While pottering around town, the comfort mode behaves like a soothing back massage, with smooth shifts and a laid back character that suits slow speeds well. Engage sport mode below the shifter and the car's behaviour changes rather dramatically by Mercedes standards. The new optional Advanced Agility system in the C230 not only changes the aggressiveness of the gearing, it also alters the throttle characteristics. Allied to the standard Agility Control system (which we shall get to later), the C-Class develops an all-new attitude. These result in fairly quick times, with 0-100 kph coming up in just a shade over 9 seconds. Keep the throttle gunned to the stop and the C-Class will hit the standing km in 30 secs, while top speed at some point in time will be a shade over 210 kph. It might not be as quick off the line as its competitors, and neither does the V6 sound like a quasi V8; it does feel mild, with just a flutter from the exhaust, but it still feels fairly quick in the real world. And in the real world, a set of twisties bring out this performance to the fore. The Agility Control package has also helped the car utilise its performance better. By altering damping to the road conditions and the directness of the steering to driver inputs, the C230 has closed the dynamic bridge to a large extent. Our test route came replete with a set of dives and elevations, and the dampers were constantly working hard to adjust to the changing situation by the second. Despite that, this hydromechancial system ensured that the ride stayed more or less constant. Despite being on the slightly stiffer side, it never became unbearably hard or thrashy as the weight balance constantly shifted from the front to the rear as the car dived and pitched.

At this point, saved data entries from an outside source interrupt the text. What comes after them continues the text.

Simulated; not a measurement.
{"formula": "BaSc2Te4", "space_group": "Pnma", "property": "point defect", "of": {"defect": "Ba on Sc's site", "site": ["Sc", "4c", 0.0561, 0.25, 0.3904]}, "method": {"name": "DD-RSH-CAM supercell at one k-point, with the atoms held where r²SCAN+rVV10 left them after a search in PBEsol, and corrected for its size", "program": "VASP 6.6.1, with our DFT code for the band gap and the permittivities, and pydefect 0.10.1 for the correction"}, "notes": ["Only the nearest neighbours are listed, so longer bonds may be left out.", "A shallow level's depth isn't the hybrid's own, since the model takes its mass and permittivity from the study in r²SCAN.", "The remaining notes are on the crystal's structure and ground state.", "Without spin–orbit coupling, a narrow gap in r²SCAN+rVV10 of a compound of Sb, Te, Hg or Tl can be too wide as well as too narrow.", "With spin–orbit coupling a gap in r²SCAN+rVV10 is usually too narrow, so it needn't be nearer the real one than the gap without."], "caution": "Some of these results are doubtful; see the notes after them.", "values": {"host_band_gap_eV": 1.16, "stable_charges": [0, -1], "transition_levels": [{"charges": "0/-1", "above_valence_band_eV": 0.02, "below_conduction_band_eV": 1.14, "kind": "shallow acceptor"}]}, "structure": {"cell": {"a": 13.349, "b": 4.284, "c": 15.595}, "sites": [["Ba", "4c", 0.2374, 0.25, 0.1718], ["Sc", "4c", 0.0561, 0.25, 0.3904], ["Sc", "4c", 0.0804, 0.25, 0.9035], ["Te", "4c", 0.0882, 0.25, 0.5738], ["Te", "4c", 0.297, 0.25, 0.8502], ["Te", "4c", 0.3781, 0.25, 0.5264], ["Te", "4c", 0.4716, 0.25, 0.2845]], "relaxed_in": "r²SCAN+rVV10", "starting_structure": "a calculated one from the Materials Project"}, "ground_state": {"method": "r²SCAN+rVV10", "program": "our DFT code", "energy_above_hull_meV_per_atom": 0, "magnetic_order": "none"}, "notes_on_the_results": {"notes": ["Charges from +1 to −1 were calculated, in a supercell of 84 atoms whose images lie 12.9 Å apart. There, at one mean-value k-point, away from Γ, VASP relaxed nine defect structures with PBEsol, and then, with r²SCAN+rVV10, the best at each charge that the defect held. A relaxation stops, often at its first step in the second functional, once it is predicted to gain under 4 meV more in the first or 8 meV in the second, and that gain is counted. One that runs out of steps may have up to 50 meV left. The size correction (after Kumagai and Oba) uses a static permittivity of 16 to 20 by axis. Of two sites it is on the one that is lowest at a charge of −1, by 0.10 eV in PBEsol. Its other charges were started only there, and on another site its levels may differ.", "VASP then ran DD-RSH-CAM on two of the defect's structures and on the perfect cell, with the atoms held. Those are the states that were stable in r²SCAN or might become so, and the hybrid hasn't tested any other charge. The valence-band top is the perfect cell's highest level, moved by r²SCAN's step from its k-point to the true top, and the gap of 1.2 eV is DD-RSH-CAM's by our DFT code. These values leave out spin–orbit coupling, which narrows the ground state's gap by 0.22 eV. DD-RSH-CAM's share of exact exchange falls from 100% at short range to 11% at long range, which is the inverse of the crystal's electronic permittivity, and is half way between at 0.4 Å.", "As the Fermi level rises through the gap, the defect's charge goes from 0 to −1. (0/−1) is shallow: no deeper state of its hole was found, and a hydrogen-like model with a calculated band mass of 0.45 free-electron masses binds it by roughly 0.019 eV. No positive state was found to be stable in the gap.", "Counting from the valence-band top, the study from r²SCAN+rVV10's energies, in HSE06's gap of 1.0 eV, has (0/−1) shallow, about 0.019 eV from the valence-band top by a hydrogen-like model.", "At a charge of −1, it has 6 Te at 3.17 to 3.39 Å, where Sc had 6 Te at 2.89 to 2.97 Å, and lies 0.5 Å off the site.", "In DD-RSH-CAM some of the charge is in a band at a charge of 0, so that state is left out.", "These further numbers aren't settled. A state at a charge of 0 isn't counted, since some of the charge is in a band. If it is counted, then by DD-RSH-CAM's own states, at 0 and −1, (0/−1) lies 0.06 eV above the valence-band top. The energy of so spread a hole depends on the cell. At its one k-point, the perfect crystal's highest filled level lies 0.23 eV below the valence-band top, and the hole gains up to 0.14 eV by exchange with itself.", "The remaining notes are on the crystal's structure and ground state.", "The ground state's band edges weren't searched for again with spin–orbit coupling, so its gap with that may be too wide."], "on_the_method": {"known_error": "This sort of defect wasn't checked systematically, but donors' levels deeper than 0.1 eV were 0.4 eV from measured ones on average, and anion vacancies' 0.2 eV."}}, "run_times": {"this_property": ["Our DFT code, r²SCAN DFPT permittivity and Born charges with their ground state (28 atoms, 60 k-points, further k-points of its own for the field's response): 4.8 min on 16 vCPUs (AMD EPYC).", "Our DFT code, RPA@r²SCAN dielectric matrix at one q-point with its ground state (28 atoms, 2 k-points, 3,720 empty bands, 100 eV screening cutoff): 6.7 min on 16 vCPUs (AMD EPYC).", "Our DFT code, DD-RSH-CAM single point (28 atoms, 10 k-points): 5.1 min on 32 vCPUs (AMD EPYC).", "Our DFT code, DD-RSH-CAM's screened stand-in single point with band energies (28 atoms, 10 k-points, bands at 1 k-point): 4.8 min on 32 vCPUs (AMD EPYC).", "Our DFT code, r²SCAN single point, 2 runs (28 atoms): 23 s (12 k-points) and 91 s (60 k-points) on 4 vCPUs (Intel Xeon).", "Our DFT code, r²SCAN single point with band energies (28 atoms, 24 k-points, bands at 63 k-points): 4 s on one H100 GPU.", "Our DFT code, r²SCAN single point with band energies (28 atoms, 24 k-points, bands at 4 k-points): 67 s on 4 vCPUs (Intel Xeon Platinum 8375C).", "Our DFT code, HSE06 single point with band energies (28 atoms, 10 k-points, bands at 1 k-point): 4.8 min on 32 vCPUs (AMD EPYC).", "Our DFT code, r²SCAN single point with band energies (28 atoms, 24 k-points, bands at 4 k-points): 16 s on 16 vCPUs (AMD EPYC).", "Our DFT code, r²SCAN DFPT Γ-point phonons, permittivity and Born charges with their ground state (28 atoms, 60 k-points, further k-points of its own for the field's response): 9.6 min on 16 vCPUs (AMD EPYC).", "pydefect, finite-size charge corrections, 9 runs: 2 to 3 s each on 4 vCPUs, summing to 20 s.", "Its runs, timed or not, include those on the perfect crystal, and the semilocal search for the defect's structures."]}}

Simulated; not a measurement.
{"formula": "BaAg2SiTeS3", "space_group": "Cm", "property": "refractive index and optical absorption", "method": {"name": "r²SCAN+rVV10 by independent particles, moved to HSE06's gap, without excitons, local fields, phonons or spin–orbit coupling", "program": "dft", "known_error": "In our tests on 54 crystals with direct gaps over 1.2 eV, it missed the refractive index measured below the gap by 3% on average, while Abbe numbers were about a quarter too high, and absorption near the edge was often only half the measured."}, "notes": ["If p, d or f levels of Te form a band edge, spin–orbit coupling mixes them, which can brighten a weak or forbidden transition, though not one that parity forbids, and can shrink the spread between polarisations.", "The onsets share the error of HSE06's gap. In our tests on 80 compounds of Cu or Ag, HSE06 missed the measured gap by 0.35 eV on average, and was usually too narrow.", "Coordinates of k are in the reciprocal axes of the conventional cell.", "The remaining notes are on the crystal's structure and ground state.", "r²SCAN+rVV10 puts Cu's and Ag's filled d levels too high, so such a compound's gap is typically 0.6 to 1.1 eV too narrow, and can close."], "values": {"refractive_index_at_long_wavelengths": 2.5, "electronic_permittivity": 6.27, "refractive_index_at_589_nm": 2.69, "refractive_index_at_589_nm_by_polarisation": {"at 14° from a": 2.55, "along b": 2.72, "at 52° from c": 2.79}, "birefringence_at_long_wavelengths": 0.189, "birefringence_at_589_nm": 0.24, "abbe_number": null, "onset_of_direct_absorption_at_1_per_μm_eV": 2.82, "onset_above_band_gap_eV": 1.02, "onset_of_direct_absorption_at_10_per_μm_eV": 3.33, "direct_absorption_at_589_nm_per_μm": 0, "efficiency_of_an_ideal_solar_cell_0.5_μm_thick_by_direct_absorption_percent": 5.0}, "structure": {"cell": {"a": 8.259, "b": 9.503, "c": 6.393, "beta": 127.74}, "sites": [["Ag", "4b", 0, 0.2384, 0], ["Ba", "2a", 0.4866, 0, 0.4561], ["Si", "2a", 0.0443, 0, 0.5318], ["Te", "2a", 0.6852, 0, 0.1067], ["S", "2a", 0.0478, 0, 0.8669], ["S", "4b", 0.1769, 0.1863, 0.5141]], "relaxed_in": "r²SCAN+rVV10", "starting_structure": "a calculated one from the Open Quantum Materials Database"}, "ground_state": {"method": "r²SCAN+rVV10", "program": "dft", "energy_above_hull_meV_per_atom": 87, "magnetic_order": "none"}, "notes_on_the_results": {"notes": ["Every transition is moved up by 0.56 eV, which makes the least direct gap 2.10 eV, as in HSE06. The band gap in HSE06 is 1.80 eV, and without phonons nothing is absorbed between the two.", "The transition across r²SCAN+rVV10's least direct gap, at the zone-boundary point k = (1, 0, −0.5), is forbidden or nearly so: its Kane energy 2|p|²/m is under 0.01 eV. The first transition at that point whose mean Kane energy is 1 eV or more lies 1.62 eV higher.", "Direct absorption that is under 1 per μm, but can still matter in a thick piece, begins at the least direct gap of 2.10 eV.", "Some polarisation reaches 1 per μm at 2.78 eV, and at 2.91 eV all of them do, a spread of 0.13 eV. The first polarisation lies at 19° from a and the last along b, 90° apart.", "Up to 9 eV, the mean ε₂, smoothed by 0.1 eV, has peaks of 8.4 at 5.2 eV and 8.5 at 6.2 eV.", "The mean index rises by 0.1781 from 656 to 486 nm, for an Abbe number of 9.5, which doesn't count, since the crystal absorbs at or near those wavelengths.", "Sunlight (AM1.5G) offers 19.7 mA/cm² above the band gap of 1.80 eV, of which a film 500 nm thick on a mirror, with no reflection at its front, absorbs 3.7 by direct transitions. With only the radiative loss of a perfect absorber with that gap, a film's efficiency would be 5.0%. With so indirect a gap a real film also absorbs with a phonon's help, as silicon does, and could be far more efficient."]}, "run_times": {"this_property": ["HSE06 single point with band energies (8 atoms, 80 k-points, bands at 3 k-points): 27 s on 16 vCPUs (AMD EPYC).", "r²SCAN+rVV10 single point with independent-particle optics (8 atoms, 90 k-points, 85 bands, k·p interpolation between the k-points): 50 s on 4 vCPUs (AMD EPYC).", "r²SCAN+rVV10 single point with independent-particle optics (8 atoms, 90 k-points, 1 k-point for the optics, 20 empty bands): 35 s on 4 vCPUs (AMD EPYC).", "Together these used 13 vCPU-minutes."]}}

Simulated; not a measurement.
{"formula": "BaAl2Si2", "space_group": "Cmcm", "property": "orbital make-up of the electronic states", "method": {"name": "r²SCAN, with Löwdin's projections of the states", "program": "our DFT code", "known_error": "In our tests on 61 crystals, our DFT code and VASP agreed within 0.05 eV on a centre and 1 point on a share nine times in ten, but another choice of orbitals often changes a share by 10 to 60% of itself, and typically moves a centre by 0.1 eV, or by 0.3 for an early metal's d and 0.7 for a metal's p."}, "notes": ["Our DFT code projects the states on free atoms' orbitals, made orthogonal by Löwdin's method, and our own script averages over energy, so counts and shares are approximate.", "A shell's centre is the mean energy of the middle 80% of its filled states, over all its element's atoms, and its marks are the means around their 10% and 90% points. Its count includes its share of the bonds, so a formally empty shell has one too.", "Energies are from the Fermi level, and states are counted down to −17 eV. A shell may have gaps between its marks, so its centre is a mean and needn't be a level. Weight in a distant band can pull a mark far out, and the centre too.", "Densities of states are of both spins, and are converged to about 5%, except beside narrow peaks and in dips. Those at the Fermi level are averaged over about 0.1 eV, so beside a steep edge they take in its tail.", "The rest of the states lies in shells that aren't named, such as most elements' outer s, or in no orbital, as between the atoms. Most metals' empty p shells aren't projected on, so their neighbours' counts and shares take in part of that weight.", "The empty d shell of Ba is projected on for the shares, and not for the counts.", "The d shell of Ba is wide enough to take in part of the neighbours' states, so its weight at the Fermi level can be too high.", "These states are calculated without spin–orbit coupling, which would split Ba 5p.", "The remaining notes are on the crystal's structure and ground state.", "A real form can lie above another if it is made at high pressure or temperature. DFT can also misrank two forms, as r²SCAN puts rutile above anatase, and hcp Co above bcc."], "values": {"filled_shells": {"Ba 5p": {"electrons_per_atom": 5.9, "centre_eV": -14.22, "lower_mark_eV": -14.4, "upper_mark_eV": -13.2}, "Al 3p": {"electrons_per_atom": 2.2, "centre_eV": -3.56, "lower_mark_eV": -9.2, "upper_mark_eV": -1.1}, "Si 3p": {"electrons_per_atom": 3.2, "centre_eV": -3.29, "lower_mark_eV": -7.2, "upper_mark_eV": -1.2}}, "states_at_the_fermi_level_per_eV_per_atom": 0.15, "mean_states_per_eV_per_atom_in_ranges_from_the_fermi_level": {"−1.5 to 0 eV": 0.26, "−0.3 to 0 eV": 0.13, "0 to 0.3 eV": 0.16, "0 to 1.5 eV": 0.47}, "shares_at_the_fermi_level_percent": {"Al 3p": 35, "Si 3p": 28, "Ba 5d": 18, "the rest": 19}, "states_at_the_fermi_level_per_eV_per_atom_of_its_element": {"Ba 5d": 0.14, "Al 3p": 0.13, "Si 3p": 0.11}}, "structure": {"cell": {"a": 4.323, "b": 10.796, "c": 10.269}, "sites": [["Ba", "4c", 0, 0.0854, 0.25], ["Al", "8f", 0, 0.3783, 0.0338], ["Si", "8f", 0, 0.2005, 0.6331]], "relaxed_in": "r²SCAN", "starting_structure": "a calculated one from the Materials Project"}, "ground_state": {"method": "r²SCAN", "program": "our DFT code", "energy_above_hull_meV_per_atom": 64, "magnetic_order": "none"}, "notes_on_the_results": {"notes": ["Within 1.5 eV of the Fermi level the density of states, per eV and atom and averaged over about 0.1 eV, is highest (0.76) at the upper end of that range. Within 1.5 eV of the Fermi level it is lowest (0.13) at −0.15 eV.", "The remaining notes are on the crystal's structure and ground state.", "The crystal lies 64 meV per atom above another structure of this formula, a measured one (COD 4308097) in space group Pnma."]}, "run_times": {"this_property": ["Our DFT code, r²SCAN single point with density of states, 2 runs (10 atoms, 324 k-points, 1,792-point k-mesh for the density of states): 20 to 24 s each on 16 vCPUs (AMD EPYC).", "Of these, the runs added for the analysis of the shells (methods run: r²SCAN) used 5.3 vCPU-minutes.", "Of these, the runs added for the analysis of the Fermi level (methods run: r²SCAN) used 6.4 vCPU-minutes.", "A calculation may also rest on runs that weren't added for it."]}}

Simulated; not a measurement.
{"material": "amorphous Zn₇₃Al₂₇ oxide", "nominal_atomic_percent": {"Al": 12.65, "O": 53.16, "Zn": 34.19}, "how_its_cells_were_made": "The learned potential PET-MAD-S 1.6 cooled 6 melts of about 98 atoms (starting temperature 3100 to 3600 K) at 68 to 80 K/ps, with its pressure corrected to DFT's, to 45% of their starting temperature, and then to 300 K in a few ps. VASP, in r²SCAN+rVV10 without spin, then relaxed each glass's atoms and volume at 0 K. Springs kept the hot anions from pairing. So fast a quench leaves more disorder than a real glass has, and the composition may really crystallise or unmix.", "cell": "Number 6 of 6. One cell's values scatter about the glass's.", "atoms_in_the_cell": {"Al": 12, "O": 51, "Zn": 33}, "structure": {"method": "A learned potential's quench, last relaxed in r²SCAN+rVV10 by our DFT code.", "cubic_cell_side_angstrom": 10.34, "positions_angstrom": {"Al": [[7.2, 3.81, 9.16], [1.7, 9.31, 1.86], [5.48, 9.88, 0.24], [1.31, 2.14, 2.26], [5.29, 9.34, 3.5], [1.46, 3.55, 7.69], [8.73, 0.95, 0.28], [3.05, 8.75, 5.83], [8.43, 6.27, 0.59], [0.32, 2.36, 5.35], [8.94, 8.83, 2.27], [3.64, 6.93, 3.74]], "O": [[5.23, 10.22, 1.98], [0.47, 3.05, 3.55], [0.31, 5.89, 3.55], [9.32, 1.19, 4.88], [4.64, 8.39, 10.14], [9.81, 0.11, 9.41], [2.11, 9.89, 0.27], [8.42, 0.12, 1.88], [4.81, 5.82, 0.78], [7.15, 6.99, 5.19], [4.83, 3.15, 1.08], [9.31, 8.71, 3.99], [3.18, 2.41, 3.22], [10.15, 2.34, 7.17], [3.41, 9.61, 7.29], [6.3, 2.12, 3.8], [7.28, 4.87, 2.84], [5.31, 4.69, 5.54], [1.48, 7.85, 8.66], [6.21, 7.18, 7.94], [7.99, 4.52, 7.75], [3.27, 5.24, 3.4], [1.54, 1.03, 5.6], [2.23, 2.13, 8.58], [1.39, 0.39, 2.84], [9.66, 5.17, 1.21], [7.22, 5.2, 10.24], [8.59, 3.99, 5.04], [4.29, 2.14, 6.04], [6.63, 9.9, 4.51], [0.51, 4.55, 8.85], [2.97, 4.62, 7.98], [2.04, 3.14, 0.96], [8.84, 9.1, 7.12], [9.92, 6.48, 6.53], [10.23, 1.9, 0.94], [2.6, 7.97, 2.65], [5.18, 7.6, 3.16], [5.58, 3.32, 8.69], [7.93, 7.48, 1.78], [7.13, 9.93, 9.85], [7.26, 1.33, 7.02], [1.45, 3.72, 5.9], [3.9, 9.67, 4.54], [3.71, 7.16, 5.49], [7.84, 2.31, 9.86], [1.31, 8.6, 5.53], [2.18, 6.12, 0.57], [8.98, 7.22, 9.53], [0.16, 8.43, 1.5], [4.68, 0.76, 9.59]], "Zn": [[9.47, 5.74, 8.3], [0.28, 8.2, 7.2], [5.48, 6.61, 6.23], [7.57, 8.46, 8.58], [3.3, 4.55, 1.39], [7.9, 8.79, 5.46], [5.53, 6.52, 9.53], [0.28, 3.76, 0.25], [0.11, 8.62, 9.84], [7.92, 0.99, 3.6], [5.92, 1.16, 5.59], [3.91, 2.56, 9.77], [6.33, 1.28, 8.7], [4.93, 1.79, 2.37], [1.17, 1.12, 9.85], [6.1, 4.49, 1.4], [2.93, 1.11, 7.06], [0.8, 6.44, 1.79], [9.28, 4.42, 3.15], [8.33, 2.93, 6.67], [6.9, 6.71, 3.28], [0.09, 7.24, 4.78], [0.31, 10.11, 4.59], [9.22, 0.63, 7.5], [8.25, 5.65, 6.0], [2.92, 0.92, 4.31], [1.58, 4.65, 4.27], [3.97, 3.6, 4.56], [3.12, 9.14, 9.09], [3.67, 7.34, 1.07], [6.71, 3.89, 4.44], [2.06, 5.98, 8.98], [4.56, 3.88, 7.18]]}}, "density": {"method": "The volume that VASP's r²SCAN+rVV10 gave after the learned potential's quench.", "known_error": "It was 4% from the measured density (root mean square) in 45 oxide glasses and dense films.", "g_per_cm3": 4.95}, "thermal_conductivity": {"method": "Calculated by the harmonic theory of Allen and Feldman, in r²SCAN+rVV10 without spin, by our plane-wave PAW DFT code. That relaxed the cell's atoms again at its volume, to 0.003 eV/Å, and found its force constants by perturbation theory, at 500 eV and Γ. They were interpolated to 4×4×4 wavevectors, with the long-ranged forces of the Born charges. A mode's diffusivity sums its couplings to the others by the heat flux, and we gave that sum's delta function a Gaussian's standard deviation of 1.1 meV, which is four spacings of the lower half of the modes. The modes have Bose–Einstein statistics, and the structure is frozen at every temperature. Anharmonicity, the long free paths of sound waves, any electrons' heat and a film's interfaces are left out.", "known_error": "It usually reads low, and it failed its check on films. For about 55 bulk oxide glasses at room temperature, it gave a median 0.8 of the measured value, and 0.65 to 1.1 for eight in ten. About a quarter of those were measured as diffusivities, which we multiplied by our own heat capacities. For 19 oxide and nitride films the median was 0.8 too, but that range was 0.5 to 1.6, and it predicted the changes between one laboratory's films no better than assuming none. In–Zn and In–Ga–Zn oxides read 0.45 to 0.75, and no oxide of Hf or Zr could be checked. Other temperatures are nearly unchecked, and the cold values can be much lower still, as Si₃N₄'s was at 100 K.", "at_300_k_w_per_m_k": 0.822, "along_x_y_and_z_at_300_k_w_per_m_k": [0.772, 0.868, 0.827], "by_temperature_w_per_m_k": {"100 K": 0.449, "150 K": 0.597, "200 K": 0.7, "250 K": 0.772, "300 K": 0.822, "400 K": 0.884, "500 K": 0.919, "600 K": 0.94}}, "dielectric_response": {"method": "Perturbation theory in r²SCAN+rVV10 by our DFT code, on a shifted 2×2×2 mesh, with the ions' part from the harmonic modes at Γ. One soft mode can dominate that part in a cell.", "known_error": "These weren't themselves checked against measurements. In 356 oxide cells both constants were a median 2% above those of a method in VASP, whose static constant erred by about 25% against measured oxides. That one was 1.6 to 1.8 times too high for five of nine films with much La or Zr, and only 0.4 to 0.6 of the four highest measured constants, those of Nb₂O₅, SrTa₂O₆, LaLuO₃ and a bismuth borate.", "electronic_dielectric_constant": 3.7, "static_dielectric_constant": 12.5, "mean_born_charges_e": {"Al": 2.78, "O": -1.99, "Zn": 2.06}}, "run_times": ["r²SCAN+rVV10 relaxation, perturbation theory with a field and Allen–Feldman sums in our DFT code (96 atoms): 440 s on 16 vCPUs (AMD EPYC)."]}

Thrown into corners, the improved weight balance became even more apparent. Unlike the 53.7/46.3 front-rear weight balance of its predecessor, the W204 resorts to a 52.5/47.5 ratio. Despite a slightly longer wheelbase, the changed weight balance and wider track have more than helped the car's cornering ability. Mercedes-Benz have opted for the use of three-link suspension at the front, for reasons of improving brake performance and reducing vibrations. With a multi-link setup at the rear, the car behaves pretty well around corners, with mild understeer setting in. Throw it around a series of switchbacks and the understeer gets a bit more pronounced, which requires a bit of mid-corner correction to get the car back in line. It could be pinned to the lack of double wishbones at the front, but a bit more dynamic finesse to cover that last five per cent can make this car a full notch better.
With all of this kit, including the superb 12-speaker Harmon Kardon speaker system, the smart automatic climate control system and automatic headlamps and wipers, you pay a substantial amount more. At Rs 35.82 lakh, it's a lakh of rupees more than the BMW 325i, yet a couple of lakhs cheaper than the Audi A4 3.2 in Mumbai. For that kind of money, you could also upgrade yourself to the E220 CDI or E230, given the kind of discounts it currently enjoys. That makes the job of choosing a C230 over its sibling and rivals even tougher. Think of the C230 then as an intoxicant that is best enjoyed on a wintry evening next to the fireplace, and you will find the warm fuzzy feeling second best only to the mighty C63 AMG. Cheers to that!